Thursday, January 10, 2013

State Rep Blows Whistle on Out of State Tuition Give Away

It was only a matter of time, but five+  years?

Some background:

Psst... Wanna Raise Tuition Revenue at The University of Minnesota by 44 Million Dollars?  Here's how... October 29, 2010
On Maximizing Tuition Revenue at the University of Minnesota  October 17, 2009

So What's It Going to Be at BigU? A Medallion or a Yugo? June 27, 2007

The Fix is On - Another Fast Shuffle at BigU or If You Can't Compete on Quality Compete on Price
June 8, 2007

From the Star-Tribune:
(emphasis mine)

U tuition should be fairer for residents
Other universities provide a much greater incentive to stay in one's home state.

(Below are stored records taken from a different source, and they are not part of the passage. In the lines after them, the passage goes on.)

Crystal; Space group; System; Theory; Remark; Result
Hf3ZrFe4; P4/mmm; -; MS-PBEl; doubtful: it includes the strain energy of another functional's geometry; heat of formation -0.34 eV atom⁻¹
Mn6CN2; P-31m; -; PBEsol; -; lowest ω_opt(Γ) (< 0 if imaginary) 182.8 cm-1
B5AlP5As; P3m1; -1.5% axial strain in the [11-20] direction; GFN1-xTB (tight binding); -; calculated direct band gap 0.693 eV
ZnH12TeO9; R3; -; evGW0@r2SCAN; -; calculated direct band gap 7.101 eV
CaInAlSe4; I-4; biaxial ε_∥ = +2%, (100) plane; HSE06; -; calculated bandgap 3.14 eV
HfTa4MoSi4; P4/m; -; BEEF-vdW; -; atomic volume 15.9 Å^3/atom
Ge3PbC4; Pm; -; v2-sregTM; -; N(E) within ~0.2 eV of E_F 0.266 states/eV per atom
CsGeO6I; P312; -; PBEsol; -; atomic volume 16.8 Å^3/atom
Nb2S5; C2/m; -; MACE-MPA-0 (machine-learned potential); without LO-TO splitting; highest Γ-point phonon frequency 443 cm-1
Y3Zn2Ga; P-3m1; +2.4% biaxial strain in the (0001) plane; HSEsol; -; "N(E) within ~0.2 eV of E_F 0.621 states/eV per atom; elastic strain energy 13.05 meV/atom; average in-plane normal stress (+ tensile, − compressive) 3.667 GPa"
Mo2SSe3; P3m1; -; HSE06+D3(BJ); -; calculated bandgap 1.22 eV
TiNi6Ga; P4/mmm; -; PBEsol; -; atomic volume 11.1 Å^3/atom
Na2Zn2GeSn; P-6m2; -; BEEF-vdW; -; atomic volume 22.6 Å^3/atom
Sn2Zn2TeSSe2; P3m1; under 6 GPa; r2SCAN+rVV10; -; relative volume change -13.23 %
Ga7P5Sb2; R3m; biaxial ε_∥ = +1.5%, (10-10) plane; SevenNet-l3i5 (machine-learned potential); -; atomic volume 23.6 Å^3/atom
Pd2BiTe; P-6m2; +1.2% axial strain in the [1-100] direction; HSE06; -; calculated bandgap 0.00 eV
HgBi2O4; C2/m; -; HSE06; -; "mass density 8.275 g/cc; mean nearest-neighbour (NN) spacing 2.094 Å; a-axis lattice constant 12.39 Å; unit-cell edge length b 3.600 Å; c lattice constant 6.511 Å; interaxial angle β in the conventional cell 109.5 degrees"
CoNi3Cu4; P-4m2; -; PBEsol; -; "a-axis lattice constant 3.530 Å; c lattice constant 6.954 Å; mass density 9.373 g/cc; mean nearest-neighbour (NN) spacing 2.466 Å"
TaTi2Se6; C2/m; biaxial ε_∥ = -2.4%, (001) plane; r2SCAN+D3(BJ); -; "a-axis lattice constant 15.79 Å; unit-cell edge length b 3.434 Å; c lattice constant 7.671 Å; mass density 6.292 g/cc; mean nearest-neighbour (NN) spacing 2.546 Å; shortest Ti–neighbor distance in the first coordination shell 2.528 Å"
Ir2AlIn; P-3m1; -; MACE-MPA-0 (machine-learned potential); -; "VRH shear modulus G 51.07 GPa; VRH Young's modulus 141.2 GPa; second-order elastic constant C11 319.1 GPa; second-order elastic constant C12 170.6 GPa; second-order elastic constant C13 139.7 GPa; second-order elastic constant C33 270.6 GPa"
Y3Sc2AlN6; Pmm2; -; MACE-MPA-0 (machine-learned potential); -; heat of formation -1.57 eV atom⁻¹
HgVF6; R-3; -; MACE-MPA-0 (machine-learned potential); -; "second-order elastic constant C11 16.23 GPa; second-order elastic constant C12 11.27 GPa; second-order elastic constant C13 11.65 GPa; second-order elastic constant C33 26.38 GPa; second-order elastic constant C44 0.26 GPa"
C2H6N10O2; P-1; -1% biaxial strain in the (001) plane; rVV10; -; calculated bandgap 3.11 eV
Zr5WZn2; I4/mmm; biaxial ε_∥ = -1%, (110) plane; PBEsol; -; "N(E) within ~0.2 eV of E_F 1.062 states/eV per atom; elastic strain energy 1.001 meV/atom; average in-plane normal stress (+ tensile, − compressive) -0.834 GPa"
Sc3Ni2Si4; C2/m; -; SevenNet-l3i5 (machine-learned potential); -; heat of formation -0.85 eV atom⁻¹
NbIr3Ga2; P4/mmm; under 5 GPa; r²SCAN; -; atomic volume 14.2 Å^3/atom
Li2SnF6; P321; -; LDA; -; calculated direct band gap 5.196 eV
Hf2TiSe3Te3; P3m1; -; r2SCAN+rVV10; doubtful: the average over energy may be far from the value at the Fermi level itself, and can even change the other way; N(E) within ~0.2 eV of E_F 0.218 states/eV per atom
BaSr3O8; Pmm2; shear strain of +2.25% between the [001] and [100] directions; GW (G₀W₀@PBEsol); -; "calculated direct band gap 5.276 eV; median optical transition energy 12.25 eV"
B20 CoSi; P2_13; biaxial ε_∥ = +1.5%, (110) plane; GFN1-xTB (tight binding); -; "elastic strain energy 4.524 meV/atom; average in-plane normal stress (+ tensile, − compressive) 4.042 GPa"
PtRu5Al6; Cmmm; -; PBEsol+DMFT; -; calculated bandgap 0.00 eV
Ag8Al2P; C2/m; -; PET-OMat-S (machine-learned potential); -; "VRH shear modulus G 22.84 GPa; VRH Young's modulus 62.62 GPa; Poisson's ratio ν_H in the Hill approximation 0.370; aggregate compressional wave velocity V_P 3.749 km s⁻¹; transverse elastic wave velocity in the polycrystal 1.700 km s⁻¹; Debye temperature from elastic constants 217.3 K"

α-magnesium antimonide (-1.5% uniaxial strain along [11-20]) was studied in DFT (r2SCAN), where its minimum optical phonon frequency ω_min at the Γ point (imaginary modes negative) equals 77.04 cm⁻¹.
Within DFT-PBEsol, TaAs₂ (tantalum diarsenide) (C2/m) is found to have a G_VRH of 104.0 GPa, a modulus of elasticity (Hill average) of 252.5 GPa, a VRH Poisson's ratio of 0.214, a polycrystalline longitudinal elastic wave velocity vl of 5.254 km/s, a speed of sound (shear waves, polycrystal) of 3.170 km/s and a Debye temperature from elastic constants of 400.5 K.
Within PBE+D3, B₂PSb (R3m) (+3% uniaxial strain along [0001], other dimensions held) is found to have an energy relative to the unstrained structure of 12.15 meV/atom and a longitudinal stress in uniaxial tension (+) or compression (−) of 8.597 GPa.
Within DFT (LDA), fcc lithium metal is found to have a density of states within about 0.2 eV of the Fermi energy of 0.488 states/eV per atom, an avg. Fermi velocity vF of 7.859 10⁵ m/s, a G_VRH of 7.13 GPa, a modulus of elasticity (Hill average) of 18.67 GPa, an elastic constant C11 of 18.96 GPa and an elastic constant C12 of 14.85 GPa. In the lab, Li (Im-3m) shows a shear modulus of 4.22 GPa. In the lab, Li (bcc, Im-3m) shows a Young's modulus of 11.47 GPa (83 K).
AlB2-type vanadium diboride (+2.25% shear strain between [0001] and [11-20]) was studied in DFT-PBEsol, where its density of states within about 0.2 eV of the Fermi energy equals 0.391 states/eV per atom, its avg. Fermi velocity vF equals 5.030 10⁵ m/s, its directionally averaged bare plasma frequency equals 6.151 eV, its direction-averaged ρλ equals 7.161 10⁻¹⁶ Ω m², its energy relative to the unstrained structure equals 2.912 meV/atom and its shear stress equals 5.436 GPa.
Within DFT-PBEsol, YZn (R-3m) is found to have a density of states within about 0.4 eV of the Fermi energy of 0.916 states/eV per atom, a G_VRH of 33.64 GPa, a modulus of elasticity (Hill average) of 86.33 GPa, a highest Gamma-point phonon wavenumber of the calculated cell of 155.2 cm⁻¹, a VRH Poisson's ratio of 0.283 and a polycrystalline longitudinal elastic wave velocity vl of 4.351 km/s.
Within DFT-PBEsol, zinc-blende InP (F-43m) (at 4 GPa) is found to have an average volume per atom of 24.1 A^3/atom. Measurements on InP (F-43m) at ambient pressure find a volume of 25.27 Å³/atom (diffraction).
Within DFT-PBE, AlB2-type molybdenum diboride (at 15 GPa) (remark: without LO-TO splitting) is found to have a highest Γ-point phonon frequency of 879 cm⁻¹.
Within hybrid DFT (HSE06), chalcopyrite Ga₂PAs is found to have a calculated Eg^dir of 2.132 eV. Experiment gives GaP0.5As0.5 (alloy, F-43m) a smallest direct gap of 2.04 eV (polycrystal, 1e+17 carriers per cm³, 300 K, electroreflectance).
zinc-blende gallium phosphide (at 0.5 GPa) was studied in PW91, where its orientationally averaged effective hole mass (harmonic average) equals 0.207 mₑ. In the lab, GaP (F-43m) at ambient pressure shows a hole mass of 0.5 m_e (298 K).
greenockite (cadmium sulphide) was studied in DFT-PBEsol (remark: without LO-TO splitting), where its highest Γ-point phonon frequency equals 296 cm⁻¹. Measurements on CdS (F-43m) find a highest zone-centre phonon of 246 cm⁻¹ (film, 4.1 nm, 100 K, in situ resonant Raman).
Sc₂GaN₃ (I4/mmm) was studied in DFT-PBEsol, where its incompressibility equals 211 GPa.
Within DFT-PBEsol, Ti₂MoCN₂ (P3m1) is found to have a ΔEf of -1.20 eV per atom.
In2AlN3 (I-4m2) was studied in DFT-PBEsol (remark: without LO-TO splitting), where its highest Γ-point phonon frequency equals 647 cm⁻¹.
rock-salt calcium sulfide (Fm3̄m) (at 1 GPa) was studied in DFT-PBEsol, where its a-axis lattice constant equals 5.609 Å, its density equals 2.715 g/cm^3, its average nearest-neighbor distance ⟨dNN⟩ equals 2.805 Å, its d_min(Ca–first shell) equals 2.805 Å, its maximum first-shell bond length around calcium equals 2.805 Å and its change in cell volume equals -1.566 %. In the lab, CaS (cubic, Fm-3m) at ambient pressure shows a = 5.683 Å and a density of 2.59 g/cm³ (298 K).
Nb2AlC MAX phase (P63/mmc) was studied in DFT (r2SCAN), where its room-temperature resistivity equals 16.1 micro-ohm cm. Measurements on it find a resistivity of 29 μΩ cm (300 K).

Simulation summary

| Crystal | System | Theory | Remark | Result |
|---|---|---|---|---|
| wurtzite-structure AlN with 16.7% of its cation sites occupied by B | (0001) film at +1% biaxial strain, one quasi-random Al40B8N48 cell | DFT (PBEsol) | the same calculation in HSE06 missed its lab check | theoretical band gap E_g (counting any defect levels) 4.06 eV |
| monoclinic (P21/c) HfO2 with W on 6.25% of the cation sites and compensating vacancies on 3.12% of the cation sites | stress-free, one quasi-random Hf29W2O64 cell | hybrid DFT (HSE06) | not checked against measurements | theoretical band gap E_g (counting any defect levels) 3.96 eV |
| wurtzite-structure Al0.75Sc0.25N with 4.17% of its cation sites occupied by B | stress-free, one quasi-random Al34Sc12B2N48 cell, uniform polarization reversal through the layered hexagonal structure | HSE06 on r2SCAN+rVV10 geometries | - | theoretical band gap E_g (at the transition state) 2.83 eV |
| anti-aligned SnS2 bilayer in the AbC AcB registry | at +2% biaxial strain, sites lettered from the bottom, anions in capitals | HSE06 on r2SCAN+rVV10 geometries | not checked against measurements | theoretical band gap E_g 2.35 eV |
| layered hexagonal phase of Al0.75Sc0.25N with a lanthanum cation fraction of 16.7%, constrained to stay flat | stress-free, one quasi-random Al28Sc12La8N48 cell | DFT (LDA) | the same calculation in HSE06 missed its lab check | theoretical band gap E_g (counting any defect levels) 1.32 eV |
| orthorhombic (oIII, Pca2_1) Hf0.5Zr0.5O2 with 1.56% of its oxygen sites left vacant without charge compensation | (001) film at -2% biaxial strain, one quasi-random Hf16Zr16O63 cell | DFT (r2SCAN) | not checked against measurements | theoretical band gap E_g (counting any defect levels) 1.82 eV |
| vacancy-compensated La-doped ZrO2 (monoclinic, P21/c) with 6.25% La on cation sites and 1.56% vacancies on O sites | clamped to the polar phase's (111) plane at -3% biaxial strain, in its own lowest orientation, one quasi-random Zr30La2O63 cell | HSE06 on r2SCAN+rVV10 geometries | not checked against measurements | theoretical band gap E_g (counting any defect levels) 4.89 eV |
| polar o-ZrO2 with 6.25% of the cations replaced by Sc and 1.56% of the O sites left vacant as compensation | (111) film at +1% biaxial strain, one quasi-random Zr30Sc2O63 cell, uniform polarization reversal with the polar and spacer layers swapping roles | HSE06 on r2SCAN+rVV10 geometries | - | theoretical band gap E_g (at the transition state) 5.35 eV |
| polar orthorhombic (Pca21) HfO2 with Lu on 6.25% of the cation sites and Nb on 6.25% of the cation sites | stress-free, one quasi-random Hf28Lu2Nb2O64 cell, lowest unconstrained path found for polarization reversal in 32 formula units | HSE06 on r2SCAN+rVV10 geometries | - | theoretical band gap E_g (at the transition state) 4.64 eV |
| polar o-HfO2 with 12.5% of the cations replaced by Sn | stress-free, one quasi-random Hf28Sn4O64 cell, uniform polarization reversal with the polar and spacer layers swapping roles | HSE06 on r2SCAN+rVV10 geometries | - | theoretical band gap E_g (at the transition state) 5.92 eV |
| Ruddlesden-Popper phase Sr3Ti2O7 | (001) film at +3% biaxial strain, space group Cmc21 | HSE06 on r2SCAN+rVV10 geometries | not checked against measurements | theoretical band gap E_g 3.75 eV |
| layered hexagonal phase of AlN with a scandium cation fraction of 33.3%, constrained to stay flat | clamped to the wurtzite phase's (0001) plane at -3% biaxial strain, one quasi-random Al32Sc16N48 cell | HSE06 on r2SCAN+rVV10 geometries | this method missed its lab check | theoretical band gap E_g (counting any defect levels) 2.62 eV |
| layered hexagonal (held flat) AlN with Gd on 8.33% of the cation sites | stress-free, one quasi-random Al44Gd4N48 cell | r2SCAN+rVV10 | the same calculation in HSE06 missed its lab check; 4f levels left out | theoretical band gap E_g (counting any defect levels) 3.09 eV |
| the 180° domain wall on (10-10) in wurtzite AlN | the zigzag inversion boundary IDB* | r2SCAN+rVV10 | not checked against measurements; small changes of the gap are unreliable | theoretical band gap E_g (of a single domain, on the supercell's k-mesh) 4.89 eV; theoretical band gap E_g (with the walls, on the supercell's k-mesh) 4.77 eV; VBM shift relative to a single domain 0.09 eV; conduction band edge relative to a single domain's -0.03 eV |
| HfO2 (Pca2₁) | clamped to the polar phase's (111) plane at -3% biaxial strain, in its own lowest orientation | DFT (r2SCAN) | not checked against measurements | theoretical band gap E_g 4.95 eV |
| ZrO2 in the tetragonal P42/nmc phase with 3.12% anion-site N substitution and compensating vacancies on 1.56% of the O sites | clamped to the polar phase's (001) plane at +2% biaxial strain, in its own lowest orientation, Zr32O61N2 cell | r2SCAN+rVV10 | not checked against measurements; the tetragonal cell is distorted, and is tetragonal only on average | theoretical band gap E_g (counting any defect levels) 3.72 eV |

Bob Barrett, R-Lindstrom, a member of the Minnesota House

Today, as University of Minnesota students continue their much-deserved winter break, the Minneapolis campus is being overrun by politicians attending a legislative policy conference titled "One Minnesota ... our state ... our future."
Given the mission of the conference, and its location on the U campus, this seems a great time to provide feedback on university President Eric Kaler's recent commentary defending the U's use of scarce public resources ("The state pulls back, but the U marches on," Jan. 6).
Kaler was responding to a prior commentary, which in turn had referred to a Wall Street Journal article about the high cost of college tuition that had detailed the growth in administrators hired at the U in recent years. The article explained that administrative cost increases result in college tuition increases.
While I agree with this, there are additional factors.
Simply put, the tuition that Minnesota parents pay for their kids to attend the University of Minnesota is unnecessarily high, and can be lowered with one policy change and one stroke of President Kaler's pen.
You see, the U charges Minnesota kids and their parents $13,524 for tuition and fees while charging just $18,774 to nonresidents. This amounts to a "hometown" discount of only $5,250.
The U charges in-state students more than every Big Ten school but two, while the rate it charges nonresidents is lower than every school in the conference. The combination makes the U extremely unfriendly to Minnesota students wanting to become a Golden Gopher.
Nebraska charges Cornhusker kids just $6,480, while charging non-Nebraska residents $19,240. The University of Michigan charges future Wolverines $13,000, while charging non-Michigan residents $39,000.
At Kaler's former school, Stony Brook University, non-New Yorkers pay 300 percent more than New York residents.
These large differences between resident and nonresident tuition rates are the norm, not only in the Big Ten but all over the country. This is because resident families already contribute to their local schools in a large way. Minnesota taxpayers contribute more than $10,000 per year to the university for each student who attends it.
The data is clear: Minnesota kids who wear maroon and gold are subsidizing the cost of tuition for nonresidents. This "subsidy" needs to end -- and quickly, since the U needs to be more accountable to Minnesota and since Minnesota families need the help.
Out of state tution - not for reciprocity states - should immediately be raised to the average - at least - of Big Ten out of state tuition, effective next Fall.

In the interest of fairness those students currently paying the bargain out of state tuition rate should be allowed to do this for a maximum of four years from matriculation.